Human Body-A Rare Opportunity

No living entity can exist without doing work. The objective of work is the very basis of our life. Without work, of some sort, life becomes a burden. There can be two objectives of performing work. The objectives are

(1) To get freedom from problems or sorrows.

(2) To attain happiness.

However the reality of everyday life is that we continue to be unhappy although we perform work to attain happiness in an attempt to free ourselves from sorrow. Even when we are smiling, the sorrows of our hearts continue to trouble us all the time. Yet, we do not stop performing work. The activities of the world go on unabatedly, although the sorrow continues, in the hope that someday, unhappiness shall come to an end. Unfortunately that day shall never come since we are looking for happiness at the wrong place and are applying the wrong means. The fact of the matter is that no living entity can exist without performing work even for a moment. Even if one is sleeping, work goes on in the form of dreams. The breathing happens involuntarily. This means that activities shall be done by the body or the mind; either voluntarily or involuntarily. The summary of Vedic understanding is that man is only striving for the attainment of Ananda, spiritual happiness. That means that if spiritual happiness is attained, one will be relieved of sorrows automatically. When there is knowledge, automatically one shall be relieved of ignorance. One experiences “false” happiness or a shadow of the true spiritual happiness when one is in deep sleep, in the dreamless state, the Sushupti (सुषुप्ति) state. This state is only realized after one wakes up, but is not cognizable in the sleeping dreamless state. It is the memory of the state that is realized on waking. However in this state happiness is not attained, although all worries had been forgotten. This was because the mind was in abeyance in the dreamless sleep state. This is the same experience when one is unconscious. The end of sorrows does not automatically imply that one shall receive happiness, however the converse is true. The happiness of the world can never be considered as true happiness; it is happiness born out of matter, a semblance of happiness born out of our ignorance. That is the reason why, on attaining worldly happiness, sorrow continues to stay. Hence the most important task for man, is to get rid of ignorance which is the primary motivation for man to look for happiness in the material world.

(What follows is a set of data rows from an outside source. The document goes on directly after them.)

Relaxed structures: I-42d ZnSnAs2(101) on P63/mmc WSe2(0001)

2 cells of ZnSnAs2(101) on 8 of WSe2(0001), with [010] along [1-100]; the film is strained by +0.8% and −2.3% in the plane and +0.9% along its normal. The learned potential PET-MAD placed the film on the substrate, for up to three pairs of terminations. DFT then relaxed up to 6 Å on each side of the interface, with the rest of the substrate held and the rest of the film rigid, and the same atoms of each slab alone.

The interface (40 As, 64 Se, 20 Sn, 32 W and 20 Zn atoms), relaxed in r2SCAN+rVV10:
176
Lattice="0 5.7146 0 -13.1973 0 0 0 0 67.2" pbc="T T F"
Se -11.541 0.946 7.432
Se -8.242 0.946 7.432
Se -4.942 0.946 7.432
Se -1.643 0.946 7.432
Se -13.191 3.803 7.432
Se -9.892 3.803 7.432
Se -6.592 3.803 7.432
Se -3.293 3.803 7.432
W -13.194 1.898 9.095
W -9.894 1.898 9.095
W -6.595 1.898 9.095
W -3.296 1.898 9.095
W -11.544 4.755 9.095
W -8.245 4.755 9.095
W -4.945 4.755 9.095
W -1.646 4.755 9.095
Se -11.544 0.945 10.756
Se -8.245 0.945 10.756
Se -4.945 0.945 10.756
Se -1.646 0.945 10.756
Se -13.193 3.803 10.756
Se -9.894 3.803 10.756
Se -6.595 3.803 10.756
Se -3.296 3.803 10.756
Se -9.898 1.905 14.072
Se -6.599 1.905 14.072
Se -3.299 1.905 14.072
Se 0 1.905 14.072
Se -11.548 4.762 14.072
Se -8.248 4.762 14.072
Se -4.949 4.762 14.072
Se -1.65 4.762 14.072
W -11.548 0.952 15.738
W -8.248 0.952 15.738
W -4.949 0.952 15.738
W -1.65 0.952 15.738
W -9.898 3.81 15.738
W -6.599 3.81 15.738
W -3.299 3.81 15.738
W 0 3.81 15.738
Se -9.898 1.905 17.404
Se -6.599 1.905 17.404
Se -3.299 1.905 17.404
Se 0 1.905 17.404
Se -11.548 4.762 17.404
Se -8.248 4.762 17.404
Se -4.949 4.762 17.404
Se -1.65 4.762 17.404
Se -11.548 0.952 20.613
Se -8.248 0.952 20.613
Se -4.949 0.952 20.613
Se -1.65 0.952 20.613
Se -9.898 3.81 20.613
Se -6.599 3.81 20.613
Se -3.299 3.81 20.613
Se 0 3.81 20.613
W -9.898 1.905 22.28
W -6.599 1.905 22.28
W -3.299 1.905 22.28
W 0 1.905 22.28
W -11.548 4.762 22.28
W -8.248 4.762 22.28
W -4.949 4.762 22.28
W -1.65 4.762 22.28
Se -11.548 0.952 23.946
Se -8.248 0.952 23.946
Se -4.949 0.952 23.946
Se -1.65 0.952 23.946
Se -9.898 3.81 23.946
Se -6.599 3.81 23.946
Se -3.299 3.81 23.946
Se 0 3.81 23.946
Se -11.511 2.842 27.211
Se -8.231 2.846 27.198
Se -4.923 2.844 27.173
Se -1.605 2.833 27.185
Se -13.146 5.702 27.193
Se -9.871 5.704 27.207
Se -6.583 5.707 27.175
Se -3.255 5.702 27.162
W -6.575 1.891 28.844
W -3.268 1.886 28.837
W -1.608 4.745 28.833
W -4.917 4.766 28.819
W -13.161 1.883 28.866
W -9.866 1.89 28.876
W -11.513 4.747 28.874
W -8.217 4.751 28.86
Se -11.518 2.84 30.542
Se -8.207 2.847 30.53
Se -1.632 2.843 30.511
Se -4.923 2.87 30.473
Se -13.173 5.693 30.531
Se -9.86 5.697 30.541
Se -6.557 5.704 30.514
Se -3.255 5.687 30.484
As -4.398 1.355 33.187
Zn -2.739 2.961 33.466
As -8.197 1.405 34.276
Zn -6.082 2.599 34.368
As -1.291 4.575 34.387
Sn -3.444 0.124 35.246
As -12.164 1.33 35.594
Sn -10.003 2.676 35.612
As -5.451 4.29 35.938
Sn -7.431 0.157 36.484
Sn -0.802 3.019 36.466
As -2.847 1.603 37.318
As -9.508 4.516 37.334
Zn -11.468 0.261 37.761
Zn -4.784 2.983 37.88
As -6.786 1.724 38.486
As -0.171 4.592 38.47
Zn -2.148 0.163 39.14
Zn -8.747 3.02 39.14
As -10.663 1.595 39.687
As -4.064 4.453 39.687
Sn -6.115 0.159 40.462
Sn -12.714 3.016 40.462
As -1.499 1.441 41.125
As -8.098 4.299 41.125
Sn -10.066 0.169 41.791
Sn -3.467 3.026 41.791
As -5.508 1.587 42.561
As -12.107 4.444 42.561
Zn -0.816 0.169 43.105
Zn -7.414 3.026 43.105
As -9.392 1.744 43.765
As -2.793 4.602 43.765
Zn -4.785 0.163 44.42
Zn -11.383 3.02 44.42
As -0.102 1.595 44.968
As -6.701 4.453 44.968
Sn -8.752 0.159 45.743
Sn -2.153 3.016 45.743
As -4.136 1.441 46.406
As -10.734 4.299 46.406
Sn -12.702 0.169 47.072
Sn -6.104 3.026 47.072
As -8.145 1.587 47.842
As -1.546 4.444 47.842
Zn -3.452 0.169 48.386
Zn -10.051 3.026 48.386
As -12.029 1.744 49.046
As -5.43 4.602 49.046
Zn -7.422 0.163 49.701
Zn -0.823 3.02 49.701
As -2.739 1.595 50.249
As -9.338 4.453 50.249
Sn -11.388 0.159 51.024
Sn -4.79 3.016 51.024
As -6.772 1.441 51.686
As -0.174 4.299 51.686
Sn -2.142 0.169 52.352
Sn -8.74 3.026 52.352
As -10.781 1.587 53.122
As -4.183 4.444 53.122
Zn -6.089 0.169 53.666
Zn -12.688 3.026 53.666
As -1.465 1.748 54.325
As -8.064 4.592 54.325
Zn -10.069 0.139 54.954
Zn -3.362 3.112 55.038
As -5.33 1.665 55.451
As -11.986 4.45 55.504
Sn -0.837 0.175 56.336
Sn -7.413 2.999 56.322
As -9.393 1.421 56.908
As -2.69 4.204 57.176
Sn -4.851 5.554 57.191
Sn -11.358 3.024 57.628
As -0.317 1.722 58.414
As -6.661 4.268 58.504
Zn -8.825 5.415 58.521
Zn -12.018 0.124 59.246
As -10.485 4.197 59.795

The strained slab of I-42d ZnSnAs2(101) alone (40 As, 20 Sn and 20 Zn atoms), relaxed in r2SCAN+rVV10:
80
Lattice="0 5.7146 0 -13.1973 0 0 0 0 40.32" pbc="T T F"
As -4.334 1.329 6.757
Zn -2.794 2.96 7.315
As -8.152 1.39 8.068
Zn -5.992 2.535 8.057
As -1.296 4.562 8.146
Sn -3.455 0.153 8.923
As -12.139 1.339 9.368
Sn -9.96 2.659 9.404
As -5.418 4.269 9.645
Sn -7.395 0.126 10.249
Sn -0.795 3.019 10.23
As -2.842 1.581 11.043
As -9.49 4.519 11.104
Zn -11.459 0.255 11.52
Zn -4.755 2.987 11.613
As -6.758 1.717 12.234
As -0.157 4.585 12.23
Zn -2.132 0.153 12.89
Zn -8.73 3.01 12.89
As -10.647 1.585 13.438
As -4.048 4.442 13.438
Sn -6.099 0.149 14.213
Sn -12.697 3.006 14.213
As -1.483 1.431 14.875
As -8.081 4.289 14.875
Sn -10.049 0.158 15.542
Sn -3.451 3.016 15.542
As -5.492 1.577 16.312
As -12.09 4.434 16.312
Zn -0.799 0.158 16.855
Zn -7.398 3.016 16.855
As -9.376 1.734 17.516
As -2.777 4.592 17.516
Zn -4.769 0.153 18.171
Zn -11.367 3.01 18.171
As -0.086 1.585 18.718
As -6.685 4.442 18.718
Sn -8.735 0.149 19.494
Sn -2.137 3.006 19.494
As -4.12 1.431 20.156
As -10.718 4.289 20.156
Sn -12.686 0.158 20.822
Sn -6.087 3.016 20.822
As -8.128 1.577 21.592
As -1.53 4.434 21.592
Zn -3.436 0.158 22.136
Zn -10.035 3.016 22.136
As -12.013 1.734 22.797
As -5.414 4.592 22.797
Zn -7.405 0.153 23.451
Zn -0.807 3.01 23.451
As -2.723 1.585 23.999
As -9.322 4.442 23.999
Sn -11.372 0.149 24.774
Sn -4.773 3.006 24.774
As -6.756 1.431 25.437
As -0.158 4.289 25.437
Sn -2.126 0.158 26.103
Sn -8.724 3.016 26.103
As -10.765 1.577 26.873
As -4.166 4.434 26.873
Zn -6.073 0.158 27.416
Zn -12.671 3.016 27.416
As -1.448 1.738 28.075
As -8.048 4.582 28.076
Zn -10.053 0.129 28.704
Zn -3.346 3.101 28.788
As -5.314 1.655 29.202
As -11.97 4.44 29.254
Sn -0.821 0.165 30.087
Sn -7.397 2.989 30.072
As -9.377 1.411 30.659
As -2.674 4.194 30.926
Sn -4.834 5.544 30.941
Sn -11.342 3.014 31.378
As -0.3 1.712 32.165
As -6.645 4.258 32.255
Zn -8.809 5.405 32.272
Zn -12.002 0.114 32.996
As -10.468 4.187 33.546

It should therefore be understood that the root of all suffering is ignorance alone.

The Vedas warn man that unless ignorance is removed, having attained the rare human body, no other body in creation is capable of attaining knowledge, following the removal of ignorance. So this rare opportunity of removing the beginningless ignorance should not be wasted. If this opportunity is wasted, the living entity shall continue to re-incarnate in 8.4 million species with no respite from sorrow. Even the celestial beings or Devatas hanker for the human body because only human body has the capacity to perform activities and work for attainment of happiness. All other bodies are meant only to suffer or enjoy the fruits of their work which they would have performed in an earlier human birth. The celestials’ bodies are meant for enjoyment, yet they cannot attain spiritual happiness. The lower beings like ghosts, goblins, insects, worms, birds etc undergo sorrow and suffering, with no scope for either enjoyment or happiness. The human beings undergo both enjoyment and sorrows but they are given an additional capability of performing motivated work by which they can strive for spiritual happiness or redemption. Once the opportunity of the human birth is lost, many millions of Kalpas (कल्प) pass on, but one is not guaranteed of the next time, when one shall receive the human body. One Kalpa is a period of 4.32 billion years, which also represents 12 hours that constitute the day of Lord Brahma.  Scriptures such as the Ramcharita Manas and the Srimad Bhagavatham exhort this truth that “A person is a slayer of his own soul, who, having attained the rarest of the rare human body, does not strive through spiritual practice and guidance to end ignorance.”